Hello there! How can I help you today? 😊

Do you want to:

*   **Chat about something?** (Tell me what's on your mind)
*   **Get information?** (Ask me a question)
*   **Brainstorm ideas?** (We can work on a project together)
*   **Play a game?** (Like 20 questions or a simple riddle)

Let me know what you’d like to do!

[ Prompt: 63.0 t/s | Generation: 29.6 t/s ]

web ui

When I started the HTTP server, I thought a web UI would appear.

llama-server.exe -m C:\Users\jack\Downloads\gemma-3-1b-it-Q4_K_M.gguf

But when I accessed the browser, it showed a JSON page.

I searched online but couldn’t find any issues. In the end, I discovered that the 404 message was due to a missing file, and there was an index.html path in the URL. It turned out that my previous local web service also used this address, so the browser automatically redirected to index.html. I just cleared the cache in Firefox and it worked.

I refreshed the webpage again. The llama web UI appeared.

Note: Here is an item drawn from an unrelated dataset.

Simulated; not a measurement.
{"formula": "Ba3GeO5", "space_group": "P4/ncc", "property": "lattice thermal conductivity", "of": {"temperature_K": 600}, "method": {"name": "the phonons' Boltzmann equation with three-phonon, four-phonon and isotope scattering, and wave-like tunnelling between branches, on forces from r²SCAN", "program": "The DFT code, phono3py 4.13 and FourPhonon 1.3, with our own scripts for the force constants", "known_error": "In our tests near 300 K, some in PBEsol, crystals that were too anharmonic for this method or had imaginary modes came out at 0.3 to 4 times the measured value."}, "notes": ["The crystal is taken as perfectly ordered, and any mixing of its elements on one kind of site, as in a solid solution, would usually lower the conductivity, and greatly if their masses differ widely.", "An element's sites are numbered in the order in which the structure lists them.", "Wavevectors q are in the reciprocal axes of the conventional cell.", "The remaining notes are on the crystal's structure and ground state.", "The gap in r²SCAN is typically 20 to 30% too narrow, by our tests."], "caution": "Some of these results are doubtful; see the notes after them.", "values": {"conductivity_W_per_m_K": null}, "structure": {"origin_choice": 2, "cell": {"a": 7.339, "c": 11.675}, "sites": [["Ba", "4c", 0.25, 0.25, -0.0009], ["Ba", "8f", 0.066, 0.934, 0.25], ["Ge", "4b", 0.75, 0.25, 0], ["O", "4c", 0.25, 0.25, 0.2752], ["O", "16g", 0.0985, 0.6356, 0.4074]], "relaxed_in": "r²SCAN", "starting_structure": "a calculated one from the Materials Project"}, "ground_state": {"method": "r²SCAN", "program": "dft", "energy_above_hull_meV_per_atom": 0, "magnetic_order": "none"}, "notes_on_the_results": {"notes": ["The conductivity isn't settled, since at 600 K the calculated widths of its phonons are on average 12.1% of their frequencies, and we trust this perturbation theory only up to 8%. Without four-phonon scattering, whose calculated rates are unsure once they are so high, the mean width would be 6.4%. The fitted force constants give no imaginary phonon.", "The solution itself came to 0.92 W/(m K), as a mean over directions. That and the figures below may be far off, and count as no values. In our tests, crystals that were too anharmonic mostly came out at 0.4 to 0.9 times their measured conductivities, but CuI at 4 times. The force constants were fitted to the forces in 40 randomly displaced supercells, with Born charges found by perturbation theory with r²SCAN.", "By direction, the solution came to 0.90 W/(m K) in the plane of a and b, and 0.95 along c.", "The heat capacity is 2.25 MJ/(m³ K). In displacements as large as classical thermal motion's, the cubic forces are 24% of the harmonic ones. The strongest bonds set that figure, which says little of a loosely held atom. Over all the modes, most of which carry little heat, the phonons' widths are on average 12.1% of their frequencies, and would be 6.4% without four-phonon scattering. Four-phonon collisions make 29% of the scattering of those that carry the heat.", "Half of the heat is carried by phonons below 44 cm⁻¹, and nine tenths below 321, in a spectrum that reaches 769 and whose widest gap runs from 412 to 689. Half is carried by free paths of over 2.8 nm, in modes that hold 0.97% of the heat capacity. Half is carried by phonons that are faster than 2.1 km/s, and half by those that live longer than 1.3 ps. These medians follow whichever modes still carry the heat, so more scattering can raise them.", "By frequency, in steps of 50 cm⁻¹ from zero, the shares of the heat are 56, 13, 5, 3, 4, 7, 5 and 4%, with 3% above 400. By branch, counted from the lowest at each wavevector, the first 6 carry 23, 19, 12, 3, 2 and 1%, and the other 102 together 40%.", "These are the 8 modes with the largest shares of the heat on this mesh of 147 wavevectors, each with its number of equivalent wavevectors, its frequency, speed and lifetime, and their joint share: branch 1 at q = (1/7, 0, 1/3), ×8, 25 cm⁻¹, 2.2 km/s, 5.5 ps, 4.8%; branch 2 at q = (1/7, 0, 0), ×4, 19 cm⁻¹, 2.8 km/s, 8.8 ps, 4.8%; branch 1 at q = (1/7, 0, 0), ×4, 15 cm⁻¹, 2.3 km/s, 13 ps, 4.6%; branch 2 at q = (1/7, 0, 1/3), ×8, 30 cm⁻¹, 2.4 km/s, 4.0 ps, 4.0%; branch 3 at q = (1/7, 0, 0), ×4, 26 cm⁻¹, 3.7 km/s, 3.9 ps, 3.8%; branch 3 at q = (0, 0, 1/3), ×2, 41 cm⁻¹, 3.8 km/s, 3.3 ps, 2.9%; branch 1 at q = (1/7, 1/7, 1/3), ×8, 27 cm⁻¹, 1.8 km/s, 4.8 ps, 2.3%; branch 2 at q = (1/7, 1/7, 0), ×4, 26 cm⁻¹, 2.8 km/s, 4.5 ps, 2.2%. The modes nearest Γ also stand for the longer waves that the mesh misses, so their shares, and those of the lowest frequencies, depend on the mesh. The four-phonon rates are sampled at random, so the lifetime and share of a mode that is scattered mostly that way can be far off.", "It would be 22% higher without four-phonon scattering, the same with one isotope of each element, and the same by relaxation times. Tunnelling between modes gives 58% of it, or 0.54 W/(m K), which is left out of the shares of the heat above. Our own correction for the longest sound waves, which phono3py's mesh samples poorly, gives 6% of the conductivity. In grains of 100 nm, whose walls scatter every phonon, it is 0.89 W/(m K), or 97% as much. Of the heat in those grains, tunnelling aside, half is carried below 48 cm⁻¹ and nine tenths below 326, and the lowest three branches carry 51%. With the bulk crystal's tunnelling, the conductivity within such a grain is 0.88 W/(m K) along a, 0.88 along b and 0.92 along c. Tunnelling isn't calculated again for the mean values without four-phonon scattering, with one isotope of each element and in grains, but is held at 0.54 W/(m K).", "By the fitted force constants, the lowest optical mode at Γ is 52 cm⁻¹, with 90% of its kinetic energy on Ba (55% on Ba1 and 35% on Ba2); and the lowest mode of the waves that double the cell, at Z, is 38 cm⁻¹, moving the atoms mostly perpendicular to c, with 76% of its kinetic energy on Ba (40% on Ba2 and 36% on Ba1), 13% on O (12% on O2) and 11% on Ge. Under 40 cm⁻¹ the fit can be off by tens of cm⁻¹, and can hide a weak instability.", "At 600 K its phonons are strongly damped. Heat then also shifts their frequencies, which is left out, and can change the value by a third or more.", "A separate calculation of its harmonic spectrum, by frozen waves, found no imaginary mode at its own wavevectors."]}, "run_times": {"this_property": ["Drawing of randomly displaced supercells: 3 s on 4 vCPUs (AMD EPYC).", "r²SCAN single point, 44 runs: from 12 s (108 atoms, 2 k-points) to 1.9 min (180 atoms, 6 k-points) on 16 vCPUs (AMD EPYC), summing to 21 min.", "r²SCAN DFPT permittivity and Born charges with their ground state (36 atoms, 18 k-points, further k-points of its own for the field's response): 46 s on 16 vCPUs (AMD EPYC).", "phono3py and FourPhonon, phonon Boltzmann transport with three-phonon scattering and randomly sampled four-phonon processes, after a fit of force constants to given forces (36 atoms, 147 three-phonon q-points): 3.2 min on 16 vCPUs (AMD EPYC).", "Together these used 6.6 vCPU-hours."]}}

Successfully achieved a conversation

Summary

I feel that llama cpp is a bit easier to use than ollama. The installation package for llama cpp reaches 2GB, but ollama is only 30MB, very lightweight, and it includes many command-line tools and can even run a web UI, like a local AI website.

Loading local models with llama cpp is also simpler; you just need to use the -m parameter with a gguf model downloaded from anywhere. On the other hand, Ollama requires manually creating a model configuration file when using local models.

Ollama's model management and model downloading experience are better, and the model update speed is a bit faster.